By a 5-0 vote, the commission overruled the citizens’ appeal of approval of hotel site plans by Planning Director Walter Ladwig. Joseph Olson, one of the spokesmen for the Solana Beach contingent, said the group hopes that the state Coastal Commission will modify or reject the project.
Residents said that the 12-building resort hotel complex planned by Solana Beach InnSuites violates the county’s flood plain ordinances, threatens to cause traffic problems, and blocks ocean and lagoon views from a portion of the coastal highway, which is known as Old Highway 101 and is designated as a scenic highway.

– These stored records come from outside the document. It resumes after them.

O 4.308 5.228 13.276
O 5.278 2.549 13.496
O 2.741 3.234 13.604
Si 2.73 4.877 13.594
O 6.522 5.979 13.709
O 3.403 0.733 13.772
Sc 8.519 5.685 13.863
Sc 6.249 3.942 14.421
O 9.299 0.438 14.592
O 2.32 5.455 15.029
O 9.28 7.211 15.049
P 3.445 0.404 15.253
O 3.582 9.354 15.515
O 7.033 10.133 15.553
P 8.487 0.019 15.816
O 10.282 3.971 15.848
O 4.694 0.964 15.941
O 7.764 4.978 15.873
O 2.113 0.755 15.95
O 6.811 2.821 16.133
P 9.78 7.83 16.301
O 0.785 7.955 16.32
O 6.417 7.52 16.505
Hf 5.463 9.117 16.501
O 9.22 9.315 16.478
Hf 1.371 4.868 16.614
O 8.516 1.111 16.863
Hf 8.822 3.304 16.945
O 2.642 3.434 17.139
Sc 2.072 9.28 17.25
Hf 6.16 1.579 17.456
O 3.049 6.011 17.46
Hf 7.278 6.027 17.49
O 9.209 7.157 17.571
Hf 1.944 1.684 17.92
O 4.029 8.201 18.081
O 5.953 10.092 18.143
O 3.381 0.264 18.177
O 0.033 2.526 18.259
O 0.829 10.37 18.325
O 8.593 4.639 18.353
O 5.596 5.412 18.397
O 0.686 5.416 18.457
O 4.902 2.662 18.58
P 3.052 7.049 18.577
Sc 3.763 4.314 18.73
O 1.761 7.829 18.764
O 7.363 2.163 19.001
Hf 9.732 6.118 19.56
O 7.609 6.615 19.614
O 2.278 2.755 19.66
Hf 4.418 9.838 19.745
O 3.53 6.259 19.791
Hf 0.388 2.795 20.24
Hf 6.015 2.61 20.329
Hf 5.79 6.316 20.304
Hf 0.71 9.605 20.253
O 2.615 9.672 20.374
O 10.167 7.896 20.6
O 5.011 0.976 20.75
O 5.08 4.381 20.741
O 5.088 8.123 20.682
O 10.344 0.929 20.753
O 9.959 4.487 20.773
O 0.939 2.711 22.437
O 6.192 2.712 22.443
O 0.942 6.208 22.435
O 6.191 6.213 22.443
O 0.941 9.709 22.437
O 6.195 9.709 22.441
O 3.666 2.714 22.639
O 8.912 2.713 22.631
O 3.665 6.215 22.637
O 8.914 6.215 22.63
O 3.664 9.716 22.639
O 8.916 9.713 22.631
Hf 4.78 0.964 22.93
Hf 10.029 0.964 22.919
Hf 4.781 4.466 22.928
Hf 10.029 4.463 22.917
Hf 4.778 7.966 22.929
Hf 10.03 7.964 22.918
Hf 2.193 2.713 24.023
Hf 7.446 2.711 24.025
Hf 2.192 6.211 24.023
Hf 7.448 6.214 24.024
Hf 2.191 9.712 24.024
Hf 7.448 9.71 24.025
O 0.9 0.963 24.392
O 6.154 0.962 24.399
O 8.595 0.962 24.446
O 0.899 4.464 24.391
O 6.153 4.466 24.4
O 8.593 4.464 24.443
O 0.899 7.963 24.392
O 6.152 7.968 24.399
O 8.596 7.962 24.448
O 3.34 0.964 24.454
O 3.341 4.464 24.451
O 3.338 7.964 24.452

A slab (Hf24O112P4Sc4Si24), relaxed in r2SCAN:
168
Lattice="10.5 0 0 0 10.5 0 0 0 30" pbc="T T F"
O 0.8 4.905 5.501
O 2.121 7.28 5.485
O 0.813 2.128 5.847
O 3.674 9.359 5.79
O 4.831 1.484 5.895
O 10.127 7.461 5.856
O 3.021 3.514 5.962
Si 0.868 6.426 6.069
O 6.137 9.443 6.126
Si 1.425 3.586 6.25
O 0.05 10.174 6.259
Si 4.831 10.38 6.369
Si 3.241 7.932 6.457
O 5.405 4.219 6.635
O 4.287 6.705 6.641
Si 4.372 2.923 6.65
Si 9.913 8.779 6.81
O 6.742 6.724 6.878
Si 0.687 0.964 6.996
O 8.355 8.876 7.04
Si 6.857 8.357 7.122
Si 5.452 5.758 7.248
O 2.126 0.716 7.739
O 1.055 6.288 7.687
O 1.073 3.748 7.825
O 2.691 8.242 7.974
O 4.603 10.493 7.961
O 10.264 1.556 8.22
O 4.023 2.496 8.194
O 0.096 8.623 8.272
Si 3.498 0.993 8.591
Si 1.317 7.613 8.578
O 6.269 8.581 8.607
O 5.309 5.519 8.855
Si 0.381 2.865 8.979
O 9.606 3.706 9.522
Si 6.348 9.486 9.899
O 6.542 0.601 10.039
O 1.055 7.253 10.149
O 3.58 0.777 10.213
O 1.353 2.688 10.279
O 7.755 8.903 10.4
Si 5.384 5.577 10.472
O 2.079 9.434 10.563
O 4.957 9.131 10.653
O 3.84 5.874 10.864
Si 8.971 3.795 11.004
Si 3.567 9.834 11.02
O 7.886 2.611 11.127
O 5.814 4.181 11.213
O 8.559 5.344 11.189
O 6.368 6.647 11.205
Si 0.922 8.502 11.187
Si 7.031 1.296 11.437
O 10.096 9.366 11.353
Si 8.537 9.23 11.748
Si 1.138 3.283 11.805
O 1.669 4.821 11.944
O 10.07 3.376 12.116
Si 7.714 6.388 12.114
O 5.703 1.826 12.243
Si 3.152 5.358 12.228
O 7.89 0.15 12.265
Si 5.358 3.394 12.578
O 8.374 7.825 12.55
O 3.516 9.217 12.595
O 1.327 7.996 12.688
O 1.87 2.312 12.837
O 3.904 4.064 12.833
O 3.299 6.68 13.211
P 2.721 8.125 13.373
O 7.549 5.614 13.502
O 1.129 0.21 13.989
O 6.02 3.588 14.038
O 3.545 1.101 14.12
P 2.041 1.349 14.082
O 2.67 8.451 14.804
Si 7.606 5.939 15.098
O 5.834 9.531 15.133
O 1.791 2.327 15.318
Sc 4.917 0.609 15.503
O 8.988 6.6 15.55
O 6.34 6.819 15.453
P 6.001 3.664 15.623
O 7.355 4.452 15.873
O 6.095 2.22 16.071
O 4.829 4.427 16.168
Hf 5.765 8.261 16.636
Sc 2.352 8.376 16.818
P 1.406 2.452 16.859
O 0.85 3.862 16.893
O 0.524 9.336 16.879
Hf 9.631 7.87 16.972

Hotel developers defended their plans, stressing that they had revised the project 12 times in the past 10 months to counter objections of local residents.
One planning commissioner said that testimony by opponents Friday indicated that the plan that would satisfy residents was “no hotel project at all.”
The planning commission rejection of the appeal is the final action by county officials, but state coastal commissioners must approve the project before it can be built.
Several opponents expressed concern that the hotel plan, which includes suites equipped with kitchen appliances, will be converted into time-share units or condominiums rather than remaining as a tourist resort yielding hotel-motel taxes to the community.
Others criticized county officials for allowing the project to be “grandfathered in” under county regulations allowing three-story building heights. The regulations have been tightened to prevent designation of a partially submerged ground floor as a “basement.”
The InnSuite developers plan to develop a bluff overlooking San Elijo Lagoon with 171 hotel suites, a 266-seat restaurant, shops and three levels of underground parking. A pedestrian-activated traffic light on the highway at the hotel site is planned so that guests can reach the beach safely.